Google has a naming problem.
The Nexus smartphone, known as the “Nexus 4”, will soon run out of sequential numbering room. Google’s baby tablet is currently branded as the “Nexus 7” which means the smartphone would have only two more updates under the current scheme (Nexus 5 and 6) before pandamonium ensues.
By comparison, Apple uses completely different product names for its smartphone (“iPhone”) and its tablets (“iPad and iPad Mini”). Updates for the iPhone are given numerical increments for major upgrades, and letter suffixes for minor ones–those seen typically every other year (i.e. from iPhone 5 in 2012 to iPhone 5S in 2013). Updates to its tablets result in no product name change (so far). So the new, new iPad coming later this year will be still be known as the “iPad”. All of us who write about tech, or need to distinguish various models will refer to it as either the iPad 5, or, as is an increasingly common practice with all of Apple’s products, borrow from the auto industry, and assign it a model year: iPad (2013).

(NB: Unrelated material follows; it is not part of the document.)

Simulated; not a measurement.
{"fragment": "Co(iPr-amd)2", "formula": "CoC16H34N4", "abbreviations": {"iPr-amd": "N,N'-diisopropylacetamidinate, C8H17N2"}, "face": "CoSi(100)", "about": "Part of a network of reactions for the thermal atomic layer deposition of CoSi on itself. The slab was cut from the crystal at rev-vdW-DF2's lattice (a = 4.419 Å), and is 7.5 Å thick, with its lowest 50% of atoms held and Co and Si outermost. In rev-vdW-DF2 it had the lowest surface energy, by only 1 to 3%, of 29 endings of 6 low-index faces that aren't polar, each in its smallest cell, at chemical potentials midway between those of the film's equilibria with its two neighbouring solids. In rev-vdW-DF2's tests of this slab with Cl, CO and an adatom, a finer k-mesh than the energies' moved an energy of adsorption by up to 0.008 eV (0.5%), a wider cell (where the site was the same) by 0.005 eV (0.3%), and more held layers by 0.01 eV (0.7%), where the percentages are of those energies' mean size. The clean slab has no moment in rev-vdW-DF2, but r²SCAN+rVV10 has a magnetic state that is 20 meV an atom lower, which isn't used.", "method": "Plane-wave PAW DFT. rev-vdW-DF2 made the structures and vibrations, from starts that learned potentials proposed, and r²SCAN+rVV10, optB88-vdW and RPBE are single points on those structures. optB88-vdW is close kin to rev-vdW-DF2, so their agreement shows little, and RPBE has no dispersion, so it binds large fragments too weakly. A star marks what is adsorbed. Each fragment is alone in its cell on a clean face, where a film that grows is crowded and rough. Energies are electronic, with no zero-point energy unless they say so. The slab is Co64Si64, with its lowest 64 atoms held, in a cell of 1.56 nm² by 27.5 Å, with a dipole correction. Its k-mesh is 2×2 shifted for structures and 2×2 shifted for energies, which are extrapolated from a Gaussian smearing of 0.2 eV. Each energy had a search for lower electronic states. rev-vdW-DF2's also tested for a magnet, and the other methods have spin only where it found one. Free molecules and solids were relaxed in rev-vdW-DF2 too, in cells and meshes of their own, and each method has one cutoff for them and the slab. Atoms count as bonded within 1.22 times the sum of their covalent radii plus 0.1 Å, and hollows of different stacking aren't told apart.", "search": "The learned potential PET-MAD relaxed 112 starts, which were made by bringing the free molecule down onto the face, and as that could put its centre on the slab, 72 more that were docked. It then tried 96 changes to the lowest. Another learned potential relaxed 144 more starts. DFT relaxed 4 of the proposed structures.", "known_errors": ["Against 9 binding energies of H, O and small molecules on Ru, Rh and Ir, derived from measurements, the mean absolute error was 0.33 eV (29% of the mean size) in rev-vdW-DF2, 0.49 (43%) in r²SCAN+rVV10, 0.33 (29%) in optB88-vdW and 0.29 (25%) in RPBE. In rev-vdW-DF2, all of them were too strong. RPBE's error is mostly that of NH₃ and two alkanes, which it binds too weakly or not at all. In rev-vdW-DF2, 7 differences between them of over 0.2 eV (0.61 on average) were 25% off, and 100% had the right sign. So rev-vdW-DF2 missed our pass mark (0.2 eV and 25%, with differences under 50% off and 85% right in sign). Trends between faces are barely tested. No measured case had a halogen, a precursor or a large ligand, or was on Mo or a compound.", "In all 26 whole reactions that were checked against tabulated enthalpies (of metal halides, carbonyls and RuO₄), all four methods put the way from the gaseous precursor to the film too far uphill, by a mean 1.6 to 1.9 eV a molecule (47% to 57% of the mean size). Their spread doesn't show this error, and how it's shared among the steps is unknown.", "A random 75 early fragments were searched again, about three times as hard and from another seed. In rev-vdW-DF2 that found a state over 0.1 eV lower (3% of a mean formation energy) in 6 of them, by at most 0.8 eV. The larger ones among them had had about 50 to 65 starts on PET-MAD, where later ones have 112."], "adsorption_energy_eV": {"reaction": "Co(iPr-amd)2(g) → Co(iPr-amd)2*", "unpaired_electrons_in_the_gas": 1, "rev-vdW-DF2": -4.35, "r²SCAN+rVV10": -3.99, "optB88-vdW": -4.43, "RPBE": -0.25, "range": "4.18 eV, 128% of their mean size (0.44 eV without RPBE)", "signs": "agree"}, "formation_energy_eV": {"reaction": "Co(solid) + 16 CH4(g) + 4 NH3(g) → Co(iPr-amd)2* + 21 H2(g)", "rev-vdW-DF2": 10.91, "optB88-vdW": 10.46, "RPBE": 18.19, "range": "7.73 eV, 59% of their mean size (0.45 eV without RPBE)", "signs": "agree"}, "desorption": {"about": "Whole, by detailed balance with an ideal gas, assuming that every collision sticks with no barrier, on 15 sites a nm². It may react sooner. The adsorbate's atoms vibrate harmonically on a rigid slab, with imaginary modes and those under 50 cm⁻¹ raised to that, which understates the entropy of what is loosely bound.", "°C": [200, 300, 400], "rev-vdW-DF2_zero_point_change_on_adsorbing_eV": 0.06, "free_energy_of_adsorption_at_10_Pa_eV": {"rev-vdW-DF2": [-2.48, -2.09, -1.71], "r²SCAN+rVV10": [-2.11, -1.73, -1.35], "optB88-vdW": [-2.55, -2.17, -1.79]}, "log10_rate_constant_per_s": {"rev-vdW-DF2": [-22.7, -14.8, -9.3], "r²SCAN+rVV10": [-18.9, -11.6, -6.5], "optB88-vdW": [-23.6, -15.5, -9.8], "range": [4.7, 3.9, 3.3]}, "unbound_at_this_structure_or_too_weakly_bound_for_a_rate_in": ["RPBE"]}, "in_rev-vdW-DF2": {"bonded": "Co to 3 Co and 2 Si; N to 1 Si (×2); N to 1 Co (×2)", "bonds_to_the_slab_Å": {"Co1–Si(s)": [2.24, 2.33], "Co1–Co(s)": [2.49, 2.52, 2.76], "N7–Si(s)": [1.88], "N18–Co(s)": [2.02], "N34–Si(s)": [2.06], "N45–Co(s)": [1.99]}, "own_bonds_Å": {"C2–C6": 1.51, "C6–N7": 1.33, "N7–C8": 1.49, "C8–C10": 1.53, "C8–C14": 1.53, "Co1–N18": 2.19, "C6–N18": 1.37, "N18–C19": 1.51, "C19–C21": 1.52, "C19–C25": 1.53, "C29–C33": 1.51, "Co1–N34": 2.05, "C33–N34": 1.39, "N34–C35": 1.49, "C35–C37": 1.53, "C35–C41": 1.53, "C33–N45": 1.32, "N45–C46": 1.49, "C46–C48": 1.54, "C46–C52": 1.54}, "bader_charge_e": -1.17, "bader_charges_e": {"Co1": 0.21, "C2": 0.02, "C6": 0.94, "N7": -1.37, "C8": 0.32, "C10": 0.01, "C14": 0.02, "N18": -1.05, "C19": 0.32, "C21": -0.0, "C25": 0.01, "C29": 0.02, "C33": 0.95, "N34": -1.23, "C35": 0.32, "C37": 0.02, "C41": 0.01, "N45": -1.1, "C46": 0.32, "C48": 0.02, "C52": 0.01}, "work_function_eV": {"clean": 4.79, "with_it": 3.15}, "d_band_centre_of_the_bonded_atoms_when_clean_eV": -1.15, "moment_of_the_cell_μB": 1.32, "largest_move_of_a_slab_atom_Å": 0.22, "wavenumbers_cm-1": "61 64 71 81 85 93 98 106 114 118 123 129 142 147 159 163 165 169 172 181 184 188 196 208 214 218 227 234 250 255 259 269 279 280 306 313 320 333 352 386 405 415 418 424 441 449 477 487 499 518 565 580 581 679 692 760 785 786 804 848 867 879 895 899 903 906 911 927 933 935 938 981 986 999 1001 1016 1022 1089 1102 1108 1109 1115 1117 1118 1123 1132 1154 1156 1174 1258 1284 1286 1301 1306 1320 1322 1336 1339 1340 1342 1347 1349 1350 1359 1363 1365 1366 1369 1385 1387 1407 1409 1415 1417 1423 1426 1426 1429 1431 1437 1438 1441 1442 1444 1447 1453 1459 1464 1473 1485 1507 2714 2871 2878 2890 2903 2914 2917 2927 2939 2946 2955 2960 2962 2967 2971 2972 2980 2981 2984 2998 3009 3010 3011 3012 3014 3015 3017 3020 3029 3031 3059 3064 3126 3127", "poses_and_their_eV_above_it_on_the_structures_mesh": [["Co to 3 Co and 2 Si; N to 1 Si (×2); N to 1 Co (×2)", 0.0], ["Co to 2 Co and 2 Si; N to 1 Co (×2); N to 1 Si (×2); C to 1 Co", 0.28], ["Co to 3 Co and 2 Si; N to 1 Si (×2); N to 1 Co (×2)", 0.36], ["Co to 3 Co and 1 Si; N to 1 Si; N to 1 Co (×2)", 1.18]], "structure_Å": "Co1 0.00 0.00 1.24; C2 -1.70 -2.21 4.23; H3 -1.20 -1.39 4.76; H4 -2.74 -2.25 4.58; H5 -1.21 -3.13 4.55; C6 -1.63 -2.05 2.73; N7 -1.39 -3.12 1.97; C8 -1.17 -4.48 2.52; H9 -1.18 -5.11 1.61; C10 0.23 -4.67 3.12; H11 0.36 -4.20 4.10; H12 0.98 -4.25 2.42; H13 0.43 -5.74 3.22; C14 -2.32 -5.06 3.35; H15 -2.26 -6.16 3.31; H16 -3.29 -4.77 2.91; H17 -2.32 -4.77 4.41; N18 -1.82 -0.82 2.14; C19 -2.45 0.17 3.09; H20 -1.97 0.04 4.06; C21 -2.17 1.61 2.71; H22 -1.10 1.78 2.52; H23 -2.73 1.92 1.82; H24 -2.47 2.26 3.55; C25 -3.95 -0.08 3.28; H26 -4.53 0.33 2.43; H27 -4.20 -1.15 3.36; H28 -4.30 0.43 4.19; C29 2.63 1.66 4.06; H30 3.66 2.00 3.89; H31 2.68 0.73 4.63; H32 2.14 2.41 4.68; C33 1.93 1.49 2.74; N34 1.81 0.23 2.18; C35 2.44 -0.98 2.77; H36 2.22 -1.76 2.02; C37 1.80 -1.50 4.06; H38 0.71 -1.52 3.94; H39 2.14 -2.54 4.23; H40 2.03 -0.93 4.96; C41 3.97 -0.92 2.85; H42 4.40 -0.49 1.91; H43 4.38 -1.93 2.98; H44 4.35 -0.28 3.67; N45 1.48 2.52 2.06; C46 1.42 3.89 2.66; H47 1.11 4.51 1.80; C48 0.28 4.00 3.68; H49 0.30 3.19 4.43; H50 -0.69 3.97 3.18; H51 0.35 4.95 4.23; C52 2.75 4.49 3.14; H53 3.01 4.24 4.18; H54 3.58 4.19 2.48; H55 2.67 5.59 3.08; Co(s) 0.42 -1.38 -0.82; Si(s) -0.67 0.90 -0.70; Si(s) 2.04 0.23 0.13; Co(s) -2.13 -0.71 0.15; Co(s) 0.97 2.34 0.15; Si(s) -1.11 -2.89 0.13"}, "doubts": ["Some of these results are doubtful; see the notes after them."], "notes_on_the_results": {"doubts": ["It has a moment, but r²SCAN+rVV10 would make the whole slab a magnet. So that method ran without spin, and its energy includes rev-vdW-DF2's change with spin, of -0.08 eV.", "It comes close to its own image in the next cell (H–H 2.07 Å), so its energy may depend on the cell's size.", "The solid metal has r²SCAN+rVV10's own change with spin, which is larger than rev-vdW-DF2's. So no energy against it is given in that method where the surface takes rev-vdW-DF2's.", "Each method takes the free molecule at its own lowest spin, with 1 unpaired electron in rev-vdW-DF2, but 3 in r²SCAN+rVV10 and 3 in RPBE. On the surface they all began from rev-vdW-DF2's spin, so one that favours another may bind it too weakly, by up to several tenths of an eV."]}, "run_times": ["a search for a fragment's poses with the learned potential PET-MAD (183 atoms): 3,096 s on 16 vCPUs (AMD EPYC).", "relaxations with a learned potential, and not DFT (183 atoms): 73 s on one shared H100.", "rev-vdW-DF2 relaxation of a slab, 5 runs (128 to 183 atoms): 64 to 3,139 s each on 16 vCPUs (AMD EPYC, Intel Xeon).", "rev-vdW-DF2 single point on a slab, with a search for lower electronic states, 4 runs (128 to 183 atoms): 39 to 1,338 s each on 16 vCPUs (AMD EPYC, Intel Xeon).", "r²SCAN+rVV10 single point on a slab, with a search for lower electronic states, 2 runs (128 to 183 atoms): 226 to 349 s each on 16 vCPUs (AMD EPYC, Intel Xeon).", "optB88-vdW single point on a slab, with a search for lower electronic states, 2 runs (128 to 183 atoms): 64 to 2,340 s each on 16 vCPUs (AMD EPYC, Intel Xeon).", "RPBE single point on a slab, with a search for lower electronic states, 2 runs (128 to 183 atoms): 42 to 888 s each on 16 vCPUs (AMD EPYC, Intel Xeon).", "rev-vdW-DF2 force constants of an adsorbate by finite differences in the DFT code, 10 runs (183 atoms): 1,676 to 4,220 s each on 16 vCPUs (AMD EPYC, Intel Xeon)."]}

Google’s naming scheme for its Nexus line as it stands is clean and straight forward, with each model name essentially referring to the screen size:
Nexus 4 – a 4.7″ smartphone
Nexus 7 – a 7-inch tablet
Nexus 10 – a 10-inch tablet
When Google updated both the Nexu 7 and 10 this year it kept the existing names. Again, we differentiate by referencing the generation (1st or 2nd gen) or assigning a model year (2012 or 2013).
In the past Nexus smartphones have had an unpredictable naming convention: Nexus One (2010), Nexus S (2010), Galaxy Nexus (2011), Nexus 4 (2012).
If Google bumps the screen size of the upcoming Nexus (October launch) to 5-inches as is widely anticipated then it would make sense to call it the “Nexus 5”.
But, as the Nexus smartphone increasingly gets bigger, and Google runs out of naming space, what can it do?
There are a few options.
1. Google Names the next Nexus the “Nexus 5”
Maybe I’m over-thinking this whole deal. Google could simply name the new 5-inch Nexus the “Nexus 5”. Future revisions would, so long as the screen was within the 5-inch range, be simply known as the “Nexus 5”. No harm, no foul. If Google opted to release a phablet it could call it the Nexus 6. Life would be sweet: Nexus 5 and 6 would be used for the smartphone and phablet. And Nexus 7 and 10 would be used for the tablets.
One downside with sticking with the status quo is consumer perception. In this case if the product is always, say, the Nexus 5… every year, every release… it becomes increasingly difficult to stoke excitement. Introducing: the new “5”. Introducing: the new, new “5”. On the other hand Apple always makes hay when the iPhone (or Mac OS X) gets its annual update. There’s a new number, new logo, new colors, and new marketing campaign to suit.
2. Google Removes Numbers Completely from Nexus Product Names
Why bother even with the 4, 7, 10 in the Nexus naming convention?
Well, I suppose that’s obvious: they can’t all be called “Nexus”. But Google could remove the numbers and re-brand the product line. One clue that Google is thinking along those lines is the Moto X smartphone released this summer. It’s not called the Moto 4 or Moto X 4. It’s simply the Moto X – a great name, and a great phone to boot. If Google removes numbers it would then need sub-names; under this scenario Nexus would remain the master-brand, while a secondary name would be introduced to differentiate various models. For example, you could have the “Nexus Phone” for the smartphone, the “Nexus Tablet Mini” for the smaller tablet, etc. Surely, though, someone with more imagination than I could up with better names, but you get the idea.
3. Google Scraps the Nexus Brand Completely
This is a long shot. I find it difficult to believe that, after all these years of building brand equity with Nexus, Google would toss the moniker to the wayside. But, with the surprise naming change in Android 4.4, from Key Lime Pie to KitKat (help us), Google could have a massive branding makeover in the works. That would mean the Nexus brand would disappear completely, and the new 5-inch smartphone we’ll see in a few weeks would be called something completely different. Anything could happen!
At the end of the day, I’m going with option 1. Steady as she goes.
I suspect that the new phone running Android 4.4 KitKat that Google unveils this month will be called–drum roll, please–“Nexus 5”.
Next year’s update could still be known as the Nexus 5 and we would identify it using the generational descriptor or mode year.
As I mentioned there’s still room to slot in a Nexus phablet and call it the Nexus 6.
Tablet naming (Nexus 7 and Nexus 10) would remain unchanged.